PROMPT: Only one stretch of the listing below is wanted. Begin at the line that has "Zn 0 1.535 11.722", stop after the line that has "RhSn (P-62m), no", and repeat every line in between exactly.
────────
Relaxed structures: Ti2CoCu

In Ti2CoCu, every Co atom was replaced by Al or Ru. Each began in the structure of Ti2CoCu, and the atoms and the lattice relaxed within its symmetry.

Ti2CoCu (P4mm), spin-polarized, relaxed in PBE (GPAW):
{"group": "P4mm", "cell": {"a": 3.075, "c": 5.894}, "sites": [["Co", "1b", 0.5, 0.5, 0.1264], ["Cu", "1a", 0, 0, 0.8883], ["Ti", "1a", 0, 0, 0.3421], ["Ti", "1b", 0.5, 0.5, 0.6432]]}

Ti2CoCu (P4mm), spin-polarized, relaxed in AM05 (SIESTA):
{"group": "P4mm", "cell": {"a": 3.026, "c": 5.8}, "sites": [["Co", "1b", 0.5, 0.5, 0.1258], ["Cu", "1a", 0, 0, 0.8881], ["Ti", "1a", 0, 0, 0.3411], ["Ti", "1b", 0.5, 0.5, 0.645]]}

Ti2AlCu (P4mm), relaxed in AM05 (SIESTA):
{"group": "P4mm", "cell": {"a": 2.855, "c": 7.313}, "sites": [["Al", "1b", 0.5, 0.5, 0.0965], ["Cu", "1a", 0, 0, 0.8875], ["Ti", "1a", 0, 0, 0.3712], ["Ti", "1b", 0.5, 0.5, 0.6448]]}

Ti2RuCu (P4mm), relaxed in PBE (GPAW):
{"group": "P4mm", "cell": {"a": 3.181, "c": 5.79}, "sites": [["Cu", "1a", 0, 0, 0.8712], ["Ru", "1b", 0.5, 0.5, 0.1288], ["Ti", "1a", 0, 0, 0.3522], ["Ti", "1b", 0.5, 0.5, 0.6478]]}

Ti2RuCu (P4mm), relaxed in AM05 (SIESTA):
{"group": "P4mm", "cell": {"a": 3.14, "c": 5.722}, "sites": [["Cu", "1a", 0, 0, 0.8712], ["Ru", "1b", 0.5, 0.5, 0.1272], ["Ti", "1a", 0, 0, 0.3527], ["Ti", "1b", 0.5, 0.5, 0.6489]]}

Ti2AlCu (P4mm), held on the lattice of Ti2CoCu, relaxed in PBEsol (VASP):
{"group": "P4mm", "cell": {"a": 3.025, "c": 5.812}, "sites": [["Al", "1b", 0.5, 0.5, 0.1049], ["Cu", "1a", 0, 0, 0.886], ["Ti", "1a", 0, 0, 0.3754], ["Ti", "1b", 0.5, 0.5, 0.6337]]}

Ti2AlCu (P4mm), held on the lattice of Ti2CoCu, relaxed in AM05 (SIESTA):
{"group": "P4mm", "cell": {"a": 3.027, "c": 5.8}, "sites": [["Al", "1b", 0.5, 0.5, 0.1058], ["Cu", "1a", 0, 0, 0.8847], ["Ti", "1a", 0, 0, 0.3756], ["Ti", "1b", 0.5, 0.5, 0.6339]]}

Relaxed structures: Cu9Al4 with Co on 7 of 36 Cu sites

The cell and atoms relaxed within their starting symmetry. The learned potential PET-MAD chose the sites of any additives.

The crystal (Al16Co7Cu29), relaxed in r2SCAN:
{"group": "R3m", "cell": {"a": 12.142, "c": 14.877}, "sites": [["Al", "3a", 0, 0, 0.8793], ["Al", "9b", 0.0771, 0.1543, 0.0404], ["Al", "9b", 0.0993, 0.5496, 0.3636], ["Al", "9b", 0.1808, 0.0904, 0.2788], ["Al", "18c", 0.0073, 0.3666, 0.1791], ["Co", "3a", 0, 0, 0.1682], ["Co", "9b", 0.1034, 0.5517, 0.5526], ["Co", "9b", 0.221, 0.442, 0.6084], ["Cu", "3a", 0, 0, 0.3952], ["Cu", "3a", 0, 0, 0.6726], ["Cu", "9b", 0.0715, 0.143, 0.536], ["Cu", "9b", 0.0974, 0.5487, 0.0482], ["Cu", "9b", 0.1015, 0.5507, 0.8654], ["Cu", "9b", 0.1889, 0.0944, 0.7771], ["Cu", "9b", 0.2147, 0.4294, 0.2841], ["Cu", "9b", 0.2148, 0.4295, 0.7856], ["Cu", "9b", 0.2176, 0.4353, 0.109], ["Cu", "18c", 0.0075, 0.3634, 0.6771]]}

Relaxed surfaces of InAg3Zn3 (I4mm)

Miller indices refer to the conventional cell with roughly a = 3.2 Å, c = 23.1 Å. A slab's termination, or an adsorbate's site, needn't be the most stable one. Unless it was free, the lattice is the bulk crystal's, which may come from another functional.

A (001) slab (3 Ag, 1 In and 3 Zn atoms), relaxed in r2SCAN with the first 3 atoms held:
7
Lattice="3.2756 0 0 0 3.2756 0 0 0 23.4764" pbc="T T F"
Ag 0 0 10.121
Zn 1.638 1.638 11.602
Ag 0 0 13.071
Ag 0 0 7.231
Zn 1.638 1.638 8.57
Zn 1.638 1.638 14.487
In 0 0 16.41

A (001) slab (3 Ag, 1 In and 3 Zn atoms), relaxed in r2SCAN with the first 3 atoms held:
7
Lattice="3.2756 0 0 0 3.2756 0 0 0 23.5341" pbc="T T F"
Zn 0 0 10.531
Ag 1.638 1.638 11.98
Zn 0 0 13.461
In 0 0 7.058
Ag 1.638 1.638 9.067
Ag 1.638 1.638 15.023
Zn 0 0 16.28

A (107) slab (18 Ag, 6 In and 18 Zn atoms), relaxed in r2SCAN with the first 14 atoms held:
42
Lattice="3.2756 0 0 -1.6378 15.8435 0 0 0 26.0916" pbc="T T F"
Zn 0 1.535 11.722
Ag 0 15.224 11.836
In 1.638 3.963 11.894
Zn 1.638 13.025 11.904
Zn 1.638 8.633 12.044
Ag 0 10.818 11.962
Ag 0 6.431 12.109
Zn 1.638 15.008 13.982
Ag 0 12.854 14.096
In 1.638 1.593 14.155
Ag 0 8.448 14.223
Zn 1.638 10.655 14.164
Zn 1.638 6.263 14.305
Ag 0 4.061 14.37
Ag 1.637 3.648 6.999
Zn -0.001 5.856 7.042
In 1.637 8.384 7.145
Zn -0.001 1.509 7.359
Zn 1.637 13.048 7.531
Ag -0.001 15.214 7.487
Ag 0 10.854 7.617
Zn -0.002 3.926 9.142
Ag 1.637 1.81 9.603
In 1.636 6.28 9.61
Zn 1.637 15.389 9.623
Ag 0 13.113 9.745
Zn 1.638 10.9 9.768
Ag 0 8.716 9.86
Ag 0 10.632 16.307
Zn 1.639 12.778 16.328
Ag 0 6.246 16.448
Zn 1.637 8.435 16.44
In 0.005 15.177 16.502
Zn 1.64 4.05 16.595
Ag 0.005 1.85 16.652
Zn 1.638 10.675 18.529
Ag 0 8.485 18.588
Ag 0.003 4.141 18.741
Zn 1.639 6.307 18.701
Zn 1.642 1.99 18.913
In 0.002 13.07 18.987
Ag 1.642 15.676 18.962

Relaxed crystal structures

TiV2Cr (Immm), relaxed in r2SCAN:
{"group": "Immm", "cell": {"a": 3.041, "b": 4.352, "c": 8.521}, "sites": [["Ti", "2a", 0, 0, 0], ["V", "4j", 0.5, 0, 0.2684], ["Cr", "2c", 0.5, 0.5, 0]]}

Ti2V2Ni (I4/mmm), relaxed in r2SCAN:
{"group": "I4/mmm", "cell": {"a": 3.033, "c": 15.11}, "sites": [["Ti", "4e", 0, 0, 0.4008], ["V", "4e", 0, 0, 0.2055], ["Ni", "2a", 0, 0, 0]]}

Ti3VMo (P21/m), relaxed in r2SCAN:
{"group": "P2_1/m", "cell": {"a": 5.297, "b": 4.487, "c": 6.967, "beta": 102.2}, "sites": [["Ti", "2e", 0.1673, 0.25, 0.0329], ["Ti", "2e", 0.323, 0.25, 0.4547], ["Ti", "2e", 0.7556, 0.25, 0.2524], ["V", "2e", 0.5739, 0.25, 0.841], ["Mo", "2e", 0.9416, 0.25, 0.6563]]}

Relaxed crystal structures

RhSn (P-62m), no spin, relaxed in r2SCAN:
{"group": "P-62m", "cell": {"a": 5.607, "c": 4.293}, "sites": [["Rh", "3f", 0.4649, 0, 0], ["Sn", "1a", 0, 0, 0], ["Sn", "2d", "1/3", "2/3", 0.5]]}

Rh2IrSn3 (Amm2), relaxed in r2SCAN:
{"group": "Amm2", "cell": {"a": 4.302, "b": 9.756, "c": 5.606}, "sites": [["Ir", "2a", 0, 0, 0.46], ["Rh", "4d", 0, 0.2311, 0.7665], ["Sn", "2a", 0, 0, -0.0041], ["Sn", "4e", 0.5, 0.3327, -0.003]]}

Rh3InSnSb (P-6m2), relaxed in r2SCAN:
{"group": "P-6m2", "cell": {"a": 5.655, "c": 4.213}, "sites": [["Rh", "3j", 0.5009, 0.4991, 0], ["In", "1a", 0, 0, 0], ["Sn", "1d", "1/3", "2/3", 0.5], ["Sb", "1f", "2/3", "1/3", 0.5]]}

Rh3InSnSb (P-6), relaxed in r2SCAN:
{"group": "P-6", "cell": {"a": 5.59, "c": 4.336}, "sites": [["Rh", "3j", 0.4524, -0.002, 0], ["Sb", "1a", 0, 0, 0], ["Sn", "1d", "1/3", "2/3", 0.5], ["In", "1f", "2/3", "1/3", 0.5]]}

RhIrSn2 (P-3m1), relaxed in r2SCAN:
{"group": "P-3m1", "cell": {"a": 3.954, "c": 5.686}, "sites": [["Rh", "1a", 0, 0, 0], ["Ir", "1b", 0, 0, 0.5], ["Sn", "2d", "1/3", "2/3", 0.2514]]}

CoRh2Sn3 (Amm2), relaxed in r2SCAN:
{"group": "Amm2", "cell": {"a": 4.257, "b": 9.405, "c": 5.565}, "sites": [["Co", "2a", 0, 0, 0.47], ["Rh", "4d", 0, 0.2355, 0.7601], ["Sn", "2a", 0, 0, 0.0104], ["Sn", "4e", 0.5, 0.3395, -0.0032]]}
────────
RESPONSE:
Zn 0 1.535 11.722
Ag 0 15.224 11.836
In 1.638 3.963 11.894
Zn 1.638 13.025 11.904
Zn 1.638 8.633 12.044
Ag 0 10.818 11.962
Ag 0 6.431 12.109
Zn 1.638 15.008 13.982
Ag 0 12.854 14.096
In 1.638 1.593 14.155
Ag 0 8.448 14.223
Zn 1.638 10.655 14.164
Zn 1.638 6.263 14.305
Ag 0 4.061 14.37
Ag 1.637 3.648 6.999
Zn -0.001 5.856 7.042
In 1.637 8.384 7.145
Zn -0.001 1.509 7.359
Zn 1.637 13.048 7.531
Ag -0.001 15.214 7.487
Ag 0 10.854 7.617
Zn -0.002 3.926 9.142
Ag 1.637 1.81 9.603
In 1.636 6.28 9.61
Zn 1.637 15.389 9.623
Ag 0 13.113 9.745
Zn 1.638 10.9 9.768
Ag 0 8.716 9.86
Ag 0 10.632 16.307
Zn 1.639 12.778 16.328
Ag 0 6.246 16.448
Zn 1.637 8.435 16.44
In 0.005 15.177 16.502
Zn 1.64 4.05 16.595
Ag 0.005 1.85 16.652
Zn 1.638 10.675 18.529
Ag 0 8.485 18.588
Ag 0.003 4.141 18.741
Zn 1.639 6.307 18.701
Zn 1.642 1.99 18.913
In 0.002 13.07 18.987
Ag 1.642 15.676 18.962

Relaxed crystal structures

TiV2Cr (Immm), relaxed in r2SCAN:
{"group": "Immm", "cell": {"a": 3.041, "b": 4.352, "c": 8.521}, "sites": [["Ti", "2a", 0, 0, 0], ["V", "4j", 0.5, 0, 0.2684], ["Cr", "2c", 0.5, 0.5, 0]]}

Ti2V2Ni (I4/mmm), relaxed in r2SCAN:
{"group": "I4/mmm", "cell": {"a": 3.033, "c": 15.11}, "sites": [["Ti", "4e", 0, 0, 0.4008], ["V", "4e", 0, 0, 0.2055], ["Ni", "2a", 0, 0, 0]]}

Ti3VMo (P21/m), relaxed in r2SCAN:
{"group": "P2_1/m", "cell": {"a": 5.297, "b": 4.487, "c": 6.967, "beta": 102.2}, "sites": [["Ti", "2e", 0.1673, 0.25, 0.0329], ["Ti", "2e", 0.323, 0.25, 0.4547], ["Ti", "2e", 0.7556, 0.25, 0.2524], ["V", "2e", 0.5739, 0.25, 0.841], ["Mo", "2e", 0.9416, 0.25, 0.6563]]}

Relaxed crystal structures

RhSn (P-62m), no spin, relaxed in r2SCAN:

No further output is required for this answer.